Now all the drive bays are full it's too late to convert the existing volume to RAID-6.
NASguru
Dec 08, 2016Apprentice
StephenB wrote:
NASguru wrote:I checked the software manual and it appears a factory reset would automatically select Raid-6 for me since I have all 6 bays filled. From the manual:
When you power on your system for the first time or if you reset your system to its factory default settings, the optimal RAID mode and level are automatically selected for you based on the number of disks that are installed. You can also configure the RAID settings manually (see Change RAID Mode on page 25).

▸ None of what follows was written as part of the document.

1.243", "H 0.902 -2.686 0.158"], "intermediate 4": ["F -2.125 1.153 -0.097", "Si -0.732 0.181 -0.123", "O -0.303 0.405 1.524", "Si -0.880 -0.164 2.931", "O -1.725 -1.225 0.179", "Si -1.331 -2.797 0.003", "O 0.237 1.586 -0.611", "Si 1.284 2.427 0.319", "O 0.688 -0.917 -0.399", "N 1.251 -0.948 -1.703", "O 2.545 -1.373 1.475", "O -1.081 -0.061 -2.042", "O -0.832 2.551 -2.866", "H -0.168 0.537 4.033", "H -2.337 0.092 3.096", "H -0.655 -1.623 3.109", "H -2.567 -3.584 0.276", "H -0.891 -3.149 -1.375", "H -0.297 -3.284 0.953", "H 2.358 1.587 0.910", "H 1.941 3.420 -0.577", "H 0.629 3.194 1.411", "H 1.588 -1.904 -1.842", "H -0.383 2.403 -1.993", "H 2.818 -0.501 1.797", "H 2.076 -0.339 -1.698", "H -1.177 0.807 -2.503", "H 1.831 -1.173 0.813", "H -1.586 3.127 -2.670", "H -0.174 -0.428 -2.333"], "saddle 6": ["F -2.131 1.144 -0.041", "Si -0.750 0.161 -0.156", "O -0.266 0.337 1.492", "Si -0.910 -0.118 2.910", "O -1.726 -1.257 0.169", "Si -1.324 -2.828 0.050", "O 0.243 1.578 -0.594", "Si 1.199 2.434 0.418", "O 0.718 -0.945 -0.438", "N 1.132 -0.991 -1.783", "O 2.675 -1.334 1.364", "O -1.062 -0.069 -1.989", "O -0.696 2.614 -2.871", "H -0.183 0.594 3.995", "H -2.353 0.230 3.028", "H -0.778 -1.577 3.169", "H -2.553 -3.621 0.336", "H -0.864 -3.220 -1.312", "H -0.291 -3.274 1.022", "H 2.295 1.640 1.031", "H 1.844 3.488 -0.417", "H 0.460 3.138 1.498", "H 1.374 -1.960 -2.016", "H -0.297 2.393 -1.988", "H 2.895 -0.455 1.705", "H 1.965 -0.405 -1.906", "H -1.133 0.781 -2.469", "H 1.943 -1.164 0.715", "H -1.438 3.204 -2.671", "H 0.009 -0.518 -2.248"]}, "run_times": ["search by a learned potential (OrbMol-v2) plus a model of solvation (30 atoms): 699 s on 32 vCPUs (AMD EPYC).", "convergence of saddles, with the descents to their ends, by B3LYP-D4 in C-PCM water, in PySCF, 12 runs (30 atoms): 330 to 1,261 s each on 16 vCPUs (AMD EPYC, Intel Xeon).", "relaxation of the lowest candidates by B3LYP-D4 in C-PCM water, in PySCF, 6 runs (30 atoms): 467 to 787 s each on 16 vCPUs (AMD EPYC).", "vibrations by B3LYP-D4 in C-PCM water, in PySCF, 12 runs (30 atoms): 672 to 1,314 s each on 32 vCPUs (AMD EPYC, Intel Xeon).", "def2-TZVPD single points in PySCF, in four functionals in SMD water, and in ωB97M-V also in C-PCM and a vacuum, 14 runs (30 atoms): 643 to 933 s each on 8 vCPUs (AMD EPYC, Intel Xeon).", "search by a learned potential (OrbMol-v2) plus a model of solvation, 3 runs (13 to 17 atoms): 156 to 217 s each on 16 vCPUs (AMD EPYC, Intel Xeon).", "relaxation of the lowest candidates by B3LYP-D4 in C-PCM water, in PySCF, 2 runs (16 to 17 atoms): 190 to 213 s each on 8 vCPUs (AMD EPYC).", "vibrations by B3LYP-D4 in C-PCM water, in PySCF, 2 runs (16 to 17 atoms): 168 to 227 s each on 16 vCPUs (AMD EPYC).", "relaxation of the lowest candidates by B3LYP-D4 in C-PCM water, in PySCF, 3 runs (5 to 13 atoms): 17 to 147 s each on 4 vCPUs (AMD EPYC).", "vibrations by B3LYP-D4 in C-PCM water, in PySCF, 3 runs (5 to 13 atoms): 15 to 181 s each on 4 vCPUs (AMD EPYC).", "search by a learned potential (OrbMol-v2) plus a model of solvation, 2 runs (5 to 6 atoms): 18 to 72 s each on 4 vCPUs (AMD EPYC).", "def2-TZVPD single points in PySCF, in four functionals in SMD water, and in ωB97M-V also in C-PCM and a vacuum, 5 runs (5 to 17 atoms): 28 to 284 s each on 4 vCPUs (AMD EPYC)."]}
chains become graphite, so any other fragments can jam the face, and delay that by over 100 K.", "rev-vdW-DF2": 0.0, "r²SCAN+rVV10": 0.0, "optB88-vdW": 0.0, "RPBE": 0.0}, {"member": "CH3OH", "note": "As the precursor lands, a ligand already lets go of much of its hold on the metal, so its binding includes that, and its first barriers aren't those of the whole molecule. Whether a search finds such a form is partly chance, and can make similar precursors' binding differ by over 2 eV. The precursor's carbon has no sink in the model's main runs, so any that stays shuts the face, and limits the growth by assumption. A lack of deposition by the precursor alone, or a window's upper end, is therefore no sign that it's stable. In the other limit, if its carbon can also become graphite with no barrier, which may be too easy, the precursor alone first goes on depositing at 225 °C in rev-vdW-DF2. Only bare C atoms and chains become graphite, so any other fragments can jam the face, and delay that by over 100 K.", "rev-vdW-DF2": 0.0, "r²SCAN+rVV10": 0.0, "optB88-vdW": 0.0, "RPBE": 0.0}, {"member": "H2", "note": "As the precursor lands, a ligand already lets go of much of its hold on the metal, so its binding includes that, and its first barriers aren't those of the whole molecule. Whether a search finds such a form is partly chance, and can make similar precursors' binding differ by over 2 eV. The precursor's carbon has no sink in the model's main runs, so any that stays shuts the face, and limits the growth by assumption. A lack of deposition by the precursor alone, or a window's upper end, is therefore no sign that it's stable. In the other limit, if its carbon can also become graphite with no barrier, which may be too easy, the precursor alone first goes on depositing at 225 °C in rev-vdW-DF2. Only bare C atoms and chains become graphite, so any other fragments can jam the face, and delay that by over 100 K.", "rev-vdW-DF2": 0.0, "r²SCAN+rVV10": 225.0, "optB88-vdW": 0.0, "RPBE": 0.0}, {"member": "H2O", "note": "With shared crowding, 0 K. The precursor's own deposition leaves 0 K of rev-vdW-DF2's window if its carbon can also become graphite with no barrier. At 325 °C rev-vdW-DF2 favours solid C after Ir(CH2CHCH2)3, by 1.15 eV an atom. The model keeps such atoms on top, for another dose to remove, so a real film may be less pure, or that solid. As the precursor lands, a ligand already lets go of much of its hold on the metal, so its binding includes that, and its first barriers aren't those of the whole molecule. Whether a search finds such a form is partly chance, and can make similar precursors' binding differ by over 2 eV. The precursor's carbon has no sink in the model's main runs, so any that stays shuts the face, and limits the growth by assumption. A lack of deposition by the precursor alone, or a window's upper end, is therefore no sign that it's stable. In the other limit, if its carbon can also become graphite with no barrier, which may be too easy, the precursor alone first goes on depositing at 225 °C in rev-vdW-DF2. Only bare C atoms and chains become graphite, so any other fragments can jam the face, and delay that by over 100 K.", "rev-vdW-DF2": 150.0, "r²SCAN+rVV10": 75.0, "optB88-vdW": 150.0, "RPBE": 0.0}, {"member": "H2O2", "note": "With shared crowding, 0 K. The precursor's own deposition leaves 50 K of rev-vdW-DF2's window if its carbon can also become graphite with no barrier. At 275 °C rev-vdW-DF2 favours solid C after Ir(CH2CHCH2)3, by 1.13 eV an atom; and IrO2 after H2O2, by 0.48 eV an atom. The model keeps such atoms on top, for another dose to remove, so a real film may be less pure, or that solid. As the precursor lands, a ligand already lets go of much of its hold on the metal, so its binding includes that, and its first barriers aren't those of the whole molecule. Whether a search finds such a form is partly chance, and can make similar precursors' binding differ by over 2 eV. The precursor's carbon has no sink in the model's main runs, so any that stays shuts the face, and limits the growth by assumption. A lack of deposition by the precursor alone, or a window's upper end, is therefore no sign that it's stable. In the other limit, if its carbon can also become graphite with no barrier, which may be too easy, the precursor alone first goes on depositing at 225 °C in rev-vdW-DF2. Only bare C atoms and chains become graphite, so any other fragments can jam the face, and delay that by over 100 K. IrO2 or IrO3 leaves as fast as its vapour pressure in the model allows at 325 to 600 and 650 °C in rev-vdW-DF2; 500 to 650 °C in r²SCAN+rVV10; 325 to 650 °C in optB88-vdW. That rate is an upper bound, and the pressure can be several powers of ten off, so any etching, onset or end of growth there is unsure. Up to 400 °C the film is etched as IrO3 in only some functionals (400 °C in rev-vdW-DF2; 100 to 400 °C in RPBE), so that may be their error. At 100 °C that gas's vapour pressure is about 1e-16 Pa in rev-vdW-DF2, 1e-25 Pa in r²SCAN+rVV10, 1e-17 Pa in optB88-vdW and 1e3 Pa in RPBE.", "rev-vdW-DF2": 200.0, "r²SCAN+rVV10": 125.0, "optB88-vdW": 175.0, "RPBE": 0.0}, {"member": "HCHO", "note": "As the precursor lands, a ligand already lets go of much of its hold on the metal, so its binding includes that, and its first barriers aren't those of the whole molecule. Whether a search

For systems with at least two disks and up to five disks, X-RAID reserves the capacity of one disk for data protection. (If there are six or more disks, the default format is RAID 6, which reserves two disks.) The actual space reserved for data protection is distributed across all disks.
I think staying with single redundancy with 6 disks is probably the right call (unless the user requests something different). Either way, it is clear mismatch between the manual and the actual operation.
NASguru wrote:The manual process of flipping between Flex and X-Raid to see that option is not intiutive.
Agreed.
OS 4's ability to say "add the next disk for redundancy" is a bit better than what OS 6 does.
On the other hand, is you want dual redundancy from the beginning, OS 4 is much worse. You have to start the reset, then choose the dual-redundancy mode within 10 minutes.
NASguru wrote:
Just to confirm, could I upgrade disks 5 & 6 to larger drives and then get the option for Raid-6?
No.
Thanks for the confirmation! Right, I'm fine with Raid-5 as I have enough back ups of my data in different locations that it reduces my conern of having more than one disk failure on the NAS. The biggest pain in a failure is really restoring my data to the NAS which takes days when your into TBs of data.
StephenB
Dec 08, 2016Guru - Experienced User
NASguru wrote: The biggest pain in a failure is really restoring my data to the NAS which takes days when your into TBs of data.
That can take a while to be sure.
One benefit of 10GBaseT NAS is that they are a lot faster to restore. 526X->526X rsync moved about 8.5 TB for me in less than 12 hours (over 10 gbit). I think the 626X would have done it even faster.
The volume build time is still a bottleneck though, especially if you are using larger disks.